> [YOUR GOAL]: In the post on batch operations in a self-balancing binary search tree, which values does the example insert into the balanced tree containing $[100, 200, 500]$?

2

Given a self-balancing binary search tree of size $n$, I want to perform the following operations:

  1. InsertInOrderSequentialBatch an ordered sequence of $k$ values (specialized $k \in \{2, 3, 4\}$ or generalized $k \in N $) which are guaranteed to be sequential in an in-order tree traversal immediately after insertion.

    • For example, insert $[310, 320, 330, 340]$ into a balanced tree containing $[100, 200, 500]$.

    • Future insertions might still be between the inserted nodes' values.

  2. DeleteRange all of $k$ nodes (likewise specialized or generalized) between 2 values in the BST.

For both operations, I want the tree to remain balanced.

With a Red-Black or AVL tree, I can achieve both operations through a sequence of $k$ insertions/deletions in $\mathcal{O}(k \log n)$, but wonder if a data structure (e.g. AVL/RB tree variant) could achieve $\mathcal{O}(\log n + k \log k)$ time for a real-world performance gain (e.g. traverse tree for insertion point, insert balanced tree into insertion point, perform one auto-balance pass)?

> [RECORDED DATA]:
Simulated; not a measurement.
{"formula": "AgAlCl5", "space_group": "C2/c", "property": "refractive index and optical absorption", "method": {"name": "r²SCAN+rVV10 by independent particles, moved to HSE06's gap, without excitons, local fields, phonons or spin–orbit coupling", "program": "dft", "known_error": "We have no test on magnets, and in our tests on 54 other crystals with direct gaps over 1.2 eV, it missed the refractive index measured below the gap by 3% on average."}, "notes": ["The onsets share the error of HSE06's gap. We have no test on such magnets, and in our tests on 44 magnetic insulators of 3d metals HSE06 missed the measured gap by 0.7 eV on average.", "The remaining notes are on the crystal's structure and ground state.", "r²SCAN+rVV10 can choose the wrong magnetic order, or give one to a crystal that really has none."], "caution": "Some of these results are doubtful; see the notes after them.", "structure": {"cell": {"a": 9.049, "b": 10.161, "c": 8.642, "beta": 111.03}, "sites": [["Ag", "4a", 0, 0, 0], ["Al", "4e", 0, 0.3262, 0.25], ["Cl", "4e", 0, 0.8937, 0.25], ["Cl", "8f", 0.1398, 0.2031, 0.1477], ["Cl", "8f", 0.1647, 0.4366, 0.4441]], "relaxed_in": "r²SCAN+rVV10", "starting_structure": "a calculated one from the Alexandria database"}, "values": {"refractive_index_at_long_wavelengths": 2.21, "electronic_permittivity": 4.86, "refractive_index_at_589_nm": 2.01, "refractive_index_at_589_nm_by_polarisation": {"at 23° from c": 1.45, "at 44° from a": 2.14, "along b": 2.33}, "birefringence_at_long_wavelengths": 0.896, "birefringence_at_589_nm": 0.882, "abbe_number": null, "onset_of_direct_absorption_at_1_per_μm_eV": 1.46, "onset_above_band_gap_eV": 0.0, "onset_of_direct_absorption_at_10_per_μm_eV": 1.48, "direct_absorption_at_589_nm_per_μm": 3.9, "efficiency_of_an_ideal_solar_cell_0.5_μm_thick_by_direct_absorption_percent": 31.3}, "ground_state": {"method": "r²SCAN+rVV10", "program": "dft", "energy_above_hull_meV_per_atom": 32, "magnetic_order": "antiferromagnetic"}, "notes_on_the_results": {"notes": ["Every transition is moved up by 0.99 eV, which makes the least direct gap 1.46 eV, as in HSE06. That is also its band gap.", "The transition across r²SCAN+rVV10's least direct gap is forbidden or nearly so: its Kane energy 2|p|²/m is under 0.01 eV. No transition at that point up to 3.0 eV higher has a mean Kane energy of 1 eV. But absorption is strong just above that gap, so the transition across the least direct gap doesn't describe the edge.", "The polarisations' onsets lie close together: their spread, from where one reaches 1 per μm to where all do, is 0.02 eV.", "Up to 8 eV, the mean ε₂, smoothed by 0.1 eV, has peaks of 9.2 at 1.6 eV, 4.7 at 2.9 eV and 0.51 at 4.5 eV.", "Light of 589 nm lies above the direct gap, so the index there is the real part of a complex one, which we haven't tested and which can change fast with the wavelength. The mean index rises by 0.6426 from 656 to 486 nm, for an Abbe number of 1.6, which doesn't count, since the crystal absorbs at or near those wavelengths.", "Sunlight (AM1.5G) offers 30.4 mA/cm² above the band gap of 1.46 eV, of which a film 500 nm thick on a mirror, with no reflection at its front, absorbs 29.2. With only the radiative loss of a perfect absorber with that gap, a film's efficiency would be 31.3%. That is as uncertain as the absorption near the edge.", "The shift exceeds the gap that it corrects, so the strength of the absorption near the edge is uncertain. Where that absorption is strong, the index is uncertain too, even at long wavelengths. In a magnet one shift for all transitions is crude, and those within an ion's own shell, which colour many such crystals, are missing.", "The remaining notes are on the crystal's structure and ground state.", "In r²SCAN+rVV10, a gap as narrow as this crystal's is often half the real one, or less."]}, "run_times": {"this_property": ["HSE06 single point with band energies (28 atoms, 8 k-points, bands at 5 k-points, spin-polarised): 79 s on 32 vCPUs (Intel Xeon).", "r²SCAN+rVV10 single point with independent-particle optics (28 atoms, 60 k-points, 247 bands, k·p interpolation between the k-points, spin-polarised): 3.5 min on 16 vCPUs (Intel Xeon).", "r²SCAN+rVV10 single point with independent-particle optics (28 atoms, 60 k-points, 1 k-point for the optics, 36 empty bands, spin-polarised): 53 s on 16 vCPUs (AMD EPYC).", "Together these used 1.9 vCPU-hours."]}}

> [REPLY TO THE EXERCISE]: $[310, 320, 330, 340]$